Here is Truffle, with the “WTF? I thought this was MY rawhide bone!” expression. The fluff ball in front of her is Mal-du-Mer (she got carsick a lot as a puppy), known as Molly, Molly Woof, Molly McButter. Yep. These are my first two dogs.

Here Truffle is making the face that always reminded me of this portrait of our first president.

Imacon Color ScannerGeorge

Truffle had a few names, too, George was one of them. She was sometimes Truffleupagus or Lup a short form. It is very strange to realize that this photo was taken about 30 years ago in my back yard in San Diego.


Truffle and Molly, 1998

Here they are in the bed of my Ford Ranger about 10 years later. The topper and carpet kit had finally fallen apart and they were relegated to being harnessed and tied in the back, but they didn’t mind. It was all about going. They’d jumped up in the truck bed even though we weren’t going anywhere. You can see beach sand on the bottom of the truck bed. You might think taking two such hairy dogs to the beach is asking for trouble, but I had a system. I usually took them to Dog Beach at the north end of Ocean Beach in San Diego.


Dog Beach

I parked in front of the do it yourself dog wash and we walked the two blocks to the beach. When we were done playing, we walked back and I bathed them. Still, beach sand is ubiquitous.

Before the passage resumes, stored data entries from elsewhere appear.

rVV10 run on 2H-WSe₂, [112̄0], [0001] shear strain component = +3% finished: calculated energy gap = 0.92 eV; vs experiment: unstrained WSe2 (2H, P63/mmc): band gap = 1.2 eV
HSE06 hybrid DFT run on Y2PTe (R-3m) finished: calculated energy gap = 0.00 eV
revPBE0 run on zinc-blende GaN (F-43m) finished: calculated energy gap = 3.75 eV; vs experiment: band gap = 3.28 eV (zincblende, 0 K)
r2SCAN meta-GGA run on β-TaNO (P21/c), -2% biaxial strain in the (001) plane finished: calculated energy gap = 2.18 eV; vs experiment: unstrained TaNO (P21/c): band gap = 2.5 eV
HSE12s run on Y6In3PN2 (C2/m), on the lattice of Sc6In3PN2 finished: calculated energy gap = 0.00 eV
AM05 run on tetragonal C1 Mg1 Ti1 Zr2 (P4/mmm), same cell size and shape as MgScZr₂C finished: calculated energy gap = 0.00 eV
HSE06 hybrid DFT run on monoclinic Pb1 Sn4 Te5 (C2/m) finished: calculated energy gap = 0.39 eV
WC run on orthorhombic Pd1 Sb2 (Pnnm) finished: calculated energy gap = 0.00 eV; vs experiment: Pd1 Sb2 (Pa-3): band gap = 0 eV (a metal, no gap)
GW (G0W0 from r²SCAN) run on tetragonal ordered Cs₀.₅Rb₀.₅HI₂ (I422) finished: calculated energy gap = 6.02 eV
HSE06 hybrid DFT run on cubic Bi1 Cu1 Sn1 (F4̄3m) finished: calculated energy gap = 0.00 eV
HISS run on triclinic Al1 Cd1 In1 Se3 Te1 (P1), +3.6% axial strain along [100] at fixed cross-section finished: calculated energy gap = 2.45 eV
HSE06 hybrid DFT run on rhombohedral ordered HgS₀.₂Se₀.₂Te₀.₆ (R3m), +1% uniaxial strain parallel to [0001] finished: calculated energy gap = 0.00 eV
r2SCAN meta-GGA run on BaAl2O4 (Ama2) finished: calculated energy gap = 4.54 eV; vs experiment: BaAl2O4 (P63): optical gap = 6.5 eV (roughly, at 10 K, by ultraviolet excitation spectroscopy, on a powder)
HSE06 hybrid DFT run on MnPd (Cmmm) (remark: not the ground state; doubtful: it relaxed to a cell whose proportions differ from the given one's by over 8%) finished: calculated energy gap = 0.00 eV; vs experiment: MnPd (P4/mmm): band gap = 0 eV (metallic, no gap)
DD-RSH-CAM run on rhombohedral Ge5 N8 Zr1 (R3̄m) finished: calculated energy gap = 2.36 eV
HSE06 hybrid DFT run on tetragonal ordered Sc₀.₅Al₀.₅N (P4̄m2), biaxial ε_∥ = +2%, (001) plane finished: calculated energy gap = 3.28 eV
HSE06 hybrid DFT run on trigonal F6 Hg1 In1 Rb1 (P312), same cell size and shape as RbHgScF₆ finished: calculated energy gap = 4.99 eV
HISS run on tetragonal Ba1 N2 Si1 (I4̄2d) finished: calculated energy gap = 3.83 eV; vs experiment: Ba1 N2 Si1 (Cmce): band gap = 4.1 eV (powder, diffuse reflectance)
HSE06 hybrid DFT run on orthorhombic Al1 N3 Sc2 (Immm), +1.2% uniaxial strain parallel to [010] finished: calculated energy gap = 1.59 eV
HSE06 hybrid DFT run on rhombohedral ordered TiW₀.₂₅Mo₀.₇₅C (R3m) finished: calculated energy gap = 0.00 eV
M06-SX run on rhombohedral Li1 O6 Sc1 Sn2 (R3) finished: calculated energy gap = 4.90 eV
HSE06 hybrid DFT run on tetragonal Cl1 Fr2 I5 Mn1 (I4mm) (remark: doubtful: the run may have ended in a false, metastable or unconverged electronic or spin state) finished: calculated energy gap = 0.00 eV
DFT-LDA run on tetragonal Ga1 O1 (I4/mmm) finished: calculated energy gap = 1.72 eV
HSE12s run on orthorhombic Hf1 Rh1 Si2 (Pmn2₁), same cell size and shape as HfNiSi₂ finished: calculated energy gap = 0.00 eV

Truffle was a great dog. Her mother, Shadow, a purebred black lab, was a friend of mine. She lived down the street, usually tied to a tree. But often she’d break loose, come to my house, sit on the sidewalk and bark ONCE. Woof!

I went out, took her for a walk in the canyon, threw the ball for her and petted her. Then she went home. When she had her litter of puppies (at least three different fathers, I think) she brought them up to meet me. I kept Truffle, the only brown and white dog in the bunch. Animal control ended up taking all the rest — including the mom. I wish I’d known then what I know now about dogs. I’d have kept Shadow, but I didn’t know that two or more dogs is easier than just one.

Truffle and I went to obedience classes and faithfully did our practice. She learned. She was just a basic, friendly, smart-enough dog. She lived a long, happy life of hiking, fishing (fishing is standing in water watching water-skippers and wagging your tail) and chasing quail out from under bushes. ❤ She trained Molly who remained her best friend for life.

I got Molly at the swap meet. She and her litter mates were in a box being given away. Her mom was a Malamute. Her dad, pretty obviously, an Australian shepherd. Molly was the BEST of both breeds. Independent, intelligent, humorous. She was one of those ‘lifetime’ dogs. Training her was “different.” We went to puppy school, but as soon as Molly learned something, rather than practice, she went to sleep. When graduation day came, I didn’t want to take her but my ex did. Molly passed with flying colors, top of the class. Not that she availed herself of all this mastery throughout her life. Molly had an agenda of her own and more wisdom, often, than I have ever had.

In other news, well, you can read it on your own. I just hope it doesn’t devolve into presidential pardons.



7 thoughts on “Fluffaloo

  1. So many dogs we’ve had. I get all misty just thinking about them. AS puppies, older, then older, then finally, old. And so fast, too. Yesterday, Bonnie was 9 weeks old and a couple of days ago, she turned 11.

    • Yeah I know what you mean. Dusty is 11 and it’s hard to imagine life without Dusty. He came into my life at the worst time (up till then and I hope forever) as a puppy and he’s been with me through everything since. He’s just a basic neurotic barky dog, but for some reason I was supposed to rescue him and live with him. There’s no magic to Dusty but watching him open up to life and people over these years has been quietly wonderful. At this point in my life, I think the dogs have been the biggest gift. 🙂 among other great gifts, of course.